Posted on June 13, 2000

Alex Benady Meets The Woman Who Has Won A Scholarship To Develop Her Interest In Cannabis

By Alex Benady, The Guardian

As the heavy sweet smell in the corridor of any hall of residence will testify, many students are more than happy to invest considerable amounts of their own time and money in exhaustive private study of hemp and its properties.

Not so Louisa Wood, a freelance fabric weaver from Southampton, who last week persuaded the Queen Elizabeth trust to part with £33,000 in the form of a scholarship to finance a month-long trip to the Chinese province of Yunnan, where she plans to study hemp production first-hand.

Her interest, needless to say, lies not in the weed’s psychotropic properties, but in its potential as an up-market designer textile. On her return, she will spend three months putting together an experimental hand-woven collection of hemp fabrics.

Within a few years, she hopes to have single-handedly revived the long since defunct British hemp weaving industry, and to be churning out hemp pashminas, scarves and gorgeous hemp fabrics of every variety.

Her initiative has drawn applause from the fashion world. “About time too,” says Bryony Toogood, fashion editor of Cosmopolitan magazine.

“Hemp is so bloody hippy dippy and boring. Political correctness is not a consumer proposition, so any attempts to make hemp beautiful have got to be welcome.”

But before Wood gets into swanky fabrics and the absolutely fabulous world of haute couture, she needs to learn all the mucky details of how to actually manufacture hemp yarn from raw materials.

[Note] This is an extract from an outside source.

DFT results

formula, symmetry, system, method, remark, mean electron effective mass [electron masses]
Al7P4Sb3, "R3, rhombohedral", -1% biaxial strain in the (11-20) plane, SG4, doubtful, 0.30
Cd2GeSiN4, "I-42m, tetragonal", +3% biaxial strain in the (001) plane, PBEsol, -, 0.11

Specifically, she hopes to find out from her Chinese mentors precisely how hemp fibres should be handled to get the best out of them. “There are many technical issues involved in producing a material. You need to gum and wax the fibres to weave them and then remove some, or all, of it. Silk, for instance, needs to be degummed in boiling water. How do you treat hemp? No one knows in the UK,” says Wood.

She has worked as a fabric designer since leaving the Royal College of Art five years ago. She first encountered hemp as a fabric in 1997, while working as a textile designer for an American firm in Hong Kong.

“I happened to visit a Chinese factory and saw them making hemp fabrics for jeans and T-shirts. I thought, immediately, this is going to be a trend and how interesting it would be to do something more creative with it.”

Her enthusiasm grew when she realised that hemp also has impeccable environmental credentials. “It’s an amazing fabric. The plant grows very fast in poor soils and, unlike cotton, where the fibres are often only an inch long, the fibres are up to seven feet long, which makes them very strong. This means that insects can’t eat it and it doesn’t need fertilisers or insecticides.”

Hemp fabric is also extremely practical. “It is three times as absorbent as cotton. It is very soft, it has the drape of linen, but it’s much easier to iron,” she enthuses.

In short Wood wants to reclaim hemp from its primary twentieth century associations as a recreational drug. The cannabis variety indica, used to make yarn, is legal in most countries because it has only a fraction of the THC (the active ingredient) of the more potent Cannabis sativa. “You would have to smoke a joint the size of a telegraph pole to get any kind of effect,” she jokes.

Historically hemp in the west was a just a workaday source of yarn. “The American Constitution was written on hemp. And for centuries hemp was an important part of our domestic culture, used in the manufacture of sail cloth and ropes,” she says. But the result of hemp first being displaced by cotton and then being associated with narcotics was that gradually the craft skills associated with the production of hemp yarn and manufacture died out. “The hemp fibre only disappeared 100 years ago, after being used as a staple for cloth for the previous 4,000 years. Now we have to relearn all those skills,” explains Wood.

With such obvious enthusiasm it’s easy to see why The Queen Elizabeth Trust, which specialises in helping people develop craft skills which will contribute to the UK pool of talent, was so taken with Wood’s application. And before you ask, yes, she was at art school, but no she didn’t inhale.